### TO DO
Copy every line of the following data that includes the string "results".

*** Opening of DATA FOR PROCESSING ***

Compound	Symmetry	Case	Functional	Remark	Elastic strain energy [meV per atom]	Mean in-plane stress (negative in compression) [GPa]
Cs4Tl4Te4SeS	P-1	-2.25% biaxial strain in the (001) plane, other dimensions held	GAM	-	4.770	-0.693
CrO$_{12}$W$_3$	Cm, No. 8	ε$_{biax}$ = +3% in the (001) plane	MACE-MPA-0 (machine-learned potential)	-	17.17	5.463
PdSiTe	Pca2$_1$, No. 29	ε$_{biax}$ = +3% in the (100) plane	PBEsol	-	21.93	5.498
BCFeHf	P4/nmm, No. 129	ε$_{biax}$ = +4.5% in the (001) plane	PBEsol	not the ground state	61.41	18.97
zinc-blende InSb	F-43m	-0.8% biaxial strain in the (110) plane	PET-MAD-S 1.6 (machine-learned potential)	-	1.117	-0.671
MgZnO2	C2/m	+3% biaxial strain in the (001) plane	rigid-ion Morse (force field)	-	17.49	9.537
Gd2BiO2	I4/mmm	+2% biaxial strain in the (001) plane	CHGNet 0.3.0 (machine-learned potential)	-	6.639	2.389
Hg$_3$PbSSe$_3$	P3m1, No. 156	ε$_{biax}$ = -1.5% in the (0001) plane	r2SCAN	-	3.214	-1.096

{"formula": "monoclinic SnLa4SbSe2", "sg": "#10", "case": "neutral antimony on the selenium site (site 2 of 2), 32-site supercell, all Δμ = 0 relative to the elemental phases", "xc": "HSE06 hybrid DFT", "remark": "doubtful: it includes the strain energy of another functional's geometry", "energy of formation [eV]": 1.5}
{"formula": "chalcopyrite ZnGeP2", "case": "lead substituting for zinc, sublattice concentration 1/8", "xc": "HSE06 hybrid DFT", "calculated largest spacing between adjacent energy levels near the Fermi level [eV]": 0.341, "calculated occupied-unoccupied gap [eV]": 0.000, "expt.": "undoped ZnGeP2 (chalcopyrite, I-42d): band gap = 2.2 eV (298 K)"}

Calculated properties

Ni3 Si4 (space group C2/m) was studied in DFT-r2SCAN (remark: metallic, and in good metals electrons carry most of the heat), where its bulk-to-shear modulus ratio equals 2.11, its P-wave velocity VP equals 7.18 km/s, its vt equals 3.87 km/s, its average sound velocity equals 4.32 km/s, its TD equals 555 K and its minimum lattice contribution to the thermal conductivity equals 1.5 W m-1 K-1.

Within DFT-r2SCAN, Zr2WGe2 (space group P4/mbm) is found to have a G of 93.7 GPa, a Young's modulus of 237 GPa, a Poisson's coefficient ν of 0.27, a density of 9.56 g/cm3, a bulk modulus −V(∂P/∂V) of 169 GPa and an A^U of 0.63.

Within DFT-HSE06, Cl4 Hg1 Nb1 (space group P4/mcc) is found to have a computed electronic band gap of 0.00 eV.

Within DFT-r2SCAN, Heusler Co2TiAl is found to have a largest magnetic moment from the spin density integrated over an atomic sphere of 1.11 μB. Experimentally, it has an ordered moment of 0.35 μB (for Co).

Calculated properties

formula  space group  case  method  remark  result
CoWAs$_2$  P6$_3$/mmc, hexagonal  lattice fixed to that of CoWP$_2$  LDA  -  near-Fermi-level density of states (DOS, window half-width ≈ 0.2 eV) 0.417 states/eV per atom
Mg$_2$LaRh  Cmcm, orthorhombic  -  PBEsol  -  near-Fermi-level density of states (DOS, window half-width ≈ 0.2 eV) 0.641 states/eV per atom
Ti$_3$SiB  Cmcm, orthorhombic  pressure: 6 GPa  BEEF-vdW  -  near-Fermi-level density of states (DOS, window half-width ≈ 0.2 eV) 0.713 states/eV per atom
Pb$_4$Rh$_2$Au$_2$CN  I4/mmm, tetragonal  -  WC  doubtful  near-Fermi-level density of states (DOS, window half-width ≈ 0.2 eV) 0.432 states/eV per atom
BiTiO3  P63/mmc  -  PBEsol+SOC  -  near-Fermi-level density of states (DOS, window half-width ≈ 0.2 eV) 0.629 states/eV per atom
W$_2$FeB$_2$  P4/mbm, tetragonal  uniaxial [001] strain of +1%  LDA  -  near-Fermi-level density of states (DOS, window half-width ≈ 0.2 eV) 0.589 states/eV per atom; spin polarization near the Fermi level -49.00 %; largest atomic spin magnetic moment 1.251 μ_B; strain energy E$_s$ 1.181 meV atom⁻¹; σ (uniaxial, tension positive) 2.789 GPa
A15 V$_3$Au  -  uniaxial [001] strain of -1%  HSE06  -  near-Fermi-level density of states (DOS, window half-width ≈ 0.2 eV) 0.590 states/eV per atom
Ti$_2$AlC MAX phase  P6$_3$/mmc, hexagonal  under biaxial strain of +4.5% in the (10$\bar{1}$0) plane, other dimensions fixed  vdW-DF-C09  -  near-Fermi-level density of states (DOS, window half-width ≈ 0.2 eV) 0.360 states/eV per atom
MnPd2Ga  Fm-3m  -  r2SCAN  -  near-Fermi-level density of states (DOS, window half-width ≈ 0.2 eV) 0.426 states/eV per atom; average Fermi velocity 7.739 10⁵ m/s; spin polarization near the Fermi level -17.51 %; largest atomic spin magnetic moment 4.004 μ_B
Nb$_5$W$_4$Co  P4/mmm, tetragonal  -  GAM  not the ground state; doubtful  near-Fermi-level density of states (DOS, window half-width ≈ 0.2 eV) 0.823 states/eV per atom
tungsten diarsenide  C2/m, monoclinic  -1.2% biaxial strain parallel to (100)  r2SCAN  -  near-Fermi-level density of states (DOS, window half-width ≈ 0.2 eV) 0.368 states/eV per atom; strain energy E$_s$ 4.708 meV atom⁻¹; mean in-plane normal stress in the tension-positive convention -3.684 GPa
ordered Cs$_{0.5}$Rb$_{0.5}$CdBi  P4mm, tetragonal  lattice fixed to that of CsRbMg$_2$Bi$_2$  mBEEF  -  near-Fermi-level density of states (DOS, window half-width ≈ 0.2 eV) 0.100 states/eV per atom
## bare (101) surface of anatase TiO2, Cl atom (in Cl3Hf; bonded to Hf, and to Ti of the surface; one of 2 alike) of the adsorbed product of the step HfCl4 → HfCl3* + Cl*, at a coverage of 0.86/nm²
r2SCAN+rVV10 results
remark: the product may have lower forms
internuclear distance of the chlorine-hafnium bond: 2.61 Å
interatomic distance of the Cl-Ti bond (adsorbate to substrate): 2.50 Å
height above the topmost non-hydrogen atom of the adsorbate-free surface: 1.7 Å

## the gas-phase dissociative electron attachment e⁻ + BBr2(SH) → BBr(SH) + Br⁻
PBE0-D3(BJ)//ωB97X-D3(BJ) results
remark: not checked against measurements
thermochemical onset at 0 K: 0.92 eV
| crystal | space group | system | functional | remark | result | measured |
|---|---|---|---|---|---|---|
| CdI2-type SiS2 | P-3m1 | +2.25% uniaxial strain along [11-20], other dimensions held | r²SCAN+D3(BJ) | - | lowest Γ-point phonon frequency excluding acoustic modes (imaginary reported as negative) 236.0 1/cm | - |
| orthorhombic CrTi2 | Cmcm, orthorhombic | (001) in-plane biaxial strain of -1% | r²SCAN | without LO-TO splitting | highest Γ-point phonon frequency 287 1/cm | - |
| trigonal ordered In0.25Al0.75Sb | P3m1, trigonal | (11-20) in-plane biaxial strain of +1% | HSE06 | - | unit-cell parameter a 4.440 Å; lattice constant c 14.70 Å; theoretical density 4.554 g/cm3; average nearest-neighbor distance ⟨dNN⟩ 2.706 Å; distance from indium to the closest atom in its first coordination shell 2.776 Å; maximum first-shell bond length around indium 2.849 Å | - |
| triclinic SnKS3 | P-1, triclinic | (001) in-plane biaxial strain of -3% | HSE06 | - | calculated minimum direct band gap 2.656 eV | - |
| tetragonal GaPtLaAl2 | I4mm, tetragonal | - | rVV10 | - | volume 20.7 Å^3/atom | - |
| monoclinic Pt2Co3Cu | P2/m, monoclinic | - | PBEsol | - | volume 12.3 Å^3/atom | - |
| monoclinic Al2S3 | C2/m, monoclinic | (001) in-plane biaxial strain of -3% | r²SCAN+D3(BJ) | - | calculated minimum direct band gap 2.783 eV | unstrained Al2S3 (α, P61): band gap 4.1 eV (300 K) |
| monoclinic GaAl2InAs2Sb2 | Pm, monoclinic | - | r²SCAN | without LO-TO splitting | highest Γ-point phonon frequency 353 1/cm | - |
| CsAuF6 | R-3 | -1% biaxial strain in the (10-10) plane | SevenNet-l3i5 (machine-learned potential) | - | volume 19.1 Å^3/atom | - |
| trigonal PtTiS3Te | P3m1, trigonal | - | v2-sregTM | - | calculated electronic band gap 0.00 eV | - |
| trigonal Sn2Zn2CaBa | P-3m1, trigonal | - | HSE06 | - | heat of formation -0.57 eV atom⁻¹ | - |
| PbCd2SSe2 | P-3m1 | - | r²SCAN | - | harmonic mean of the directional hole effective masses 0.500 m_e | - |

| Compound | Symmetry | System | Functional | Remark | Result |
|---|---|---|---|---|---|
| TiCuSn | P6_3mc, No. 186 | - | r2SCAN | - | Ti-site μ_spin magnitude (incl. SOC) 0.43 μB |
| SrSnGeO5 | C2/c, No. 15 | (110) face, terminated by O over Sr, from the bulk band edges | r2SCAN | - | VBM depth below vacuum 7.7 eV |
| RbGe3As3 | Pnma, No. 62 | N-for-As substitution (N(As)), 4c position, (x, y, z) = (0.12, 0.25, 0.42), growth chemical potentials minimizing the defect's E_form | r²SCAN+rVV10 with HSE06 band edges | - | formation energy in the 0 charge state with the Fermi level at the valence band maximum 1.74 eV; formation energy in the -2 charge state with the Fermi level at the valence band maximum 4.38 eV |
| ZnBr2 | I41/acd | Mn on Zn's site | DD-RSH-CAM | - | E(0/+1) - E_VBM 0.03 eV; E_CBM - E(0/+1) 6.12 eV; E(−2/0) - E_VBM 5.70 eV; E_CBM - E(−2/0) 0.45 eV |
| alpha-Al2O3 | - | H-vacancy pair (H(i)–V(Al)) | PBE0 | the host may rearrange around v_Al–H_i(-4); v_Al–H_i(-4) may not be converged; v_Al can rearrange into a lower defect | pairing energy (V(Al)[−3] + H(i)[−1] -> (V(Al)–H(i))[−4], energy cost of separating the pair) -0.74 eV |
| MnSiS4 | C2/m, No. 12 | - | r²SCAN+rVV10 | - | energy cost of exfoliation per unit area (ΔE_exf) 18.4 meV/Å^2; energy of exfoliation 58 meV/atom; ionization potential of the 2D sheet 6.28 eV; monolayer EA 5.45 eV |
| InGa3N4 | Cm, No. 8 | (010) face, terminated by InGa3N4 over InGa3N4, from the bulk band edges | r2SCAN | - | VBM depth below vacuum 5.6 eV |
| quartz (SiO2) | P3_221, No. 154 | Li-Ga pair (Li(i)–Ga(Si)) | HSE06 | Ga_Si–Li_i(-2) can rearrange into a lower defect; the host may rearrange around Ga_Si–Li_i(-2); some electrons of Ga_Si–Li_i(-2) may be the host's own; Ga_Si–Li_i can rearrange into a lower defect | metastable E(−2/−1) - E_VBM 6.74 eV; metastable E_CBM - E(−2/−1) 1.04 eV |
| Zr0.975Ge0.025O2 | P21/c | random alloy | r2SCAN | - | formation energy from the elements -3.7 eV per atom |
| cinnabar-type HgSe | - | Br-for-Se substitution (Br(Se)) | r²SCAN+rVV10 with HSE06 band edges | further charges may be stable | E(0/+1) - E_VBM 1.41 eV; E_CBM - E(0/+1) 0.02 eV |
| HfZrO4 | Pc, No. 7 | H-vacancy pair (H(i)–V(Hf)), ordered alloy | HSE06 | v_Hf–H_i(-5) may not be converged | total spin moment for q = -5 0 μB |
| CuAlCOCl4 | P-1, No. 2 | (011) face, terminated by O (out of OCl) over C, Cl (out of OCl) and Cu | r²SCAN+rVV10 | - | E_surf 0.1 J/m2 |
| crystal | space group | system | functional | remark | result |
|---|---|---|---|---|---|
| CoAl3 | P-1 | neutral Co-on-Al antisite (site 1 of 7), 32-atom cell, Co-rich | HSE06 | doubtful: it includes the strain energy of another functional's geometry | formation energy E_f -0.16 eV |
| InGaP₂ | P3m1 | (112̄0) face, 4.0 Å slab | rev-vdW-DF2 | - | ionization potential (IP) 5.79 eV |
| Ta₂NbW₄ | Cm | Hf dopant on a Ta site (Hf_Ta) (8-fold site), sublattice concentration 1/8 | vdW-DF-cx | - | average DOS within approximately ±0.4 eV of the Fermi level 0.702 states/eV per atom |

*** Close of DATA FOR PROCESSING ***

### ANSWER TO THIS TASK
r2SCAN+rVV10 results
PBE0-D3(BJ)//ωB97X-D3(BJ) results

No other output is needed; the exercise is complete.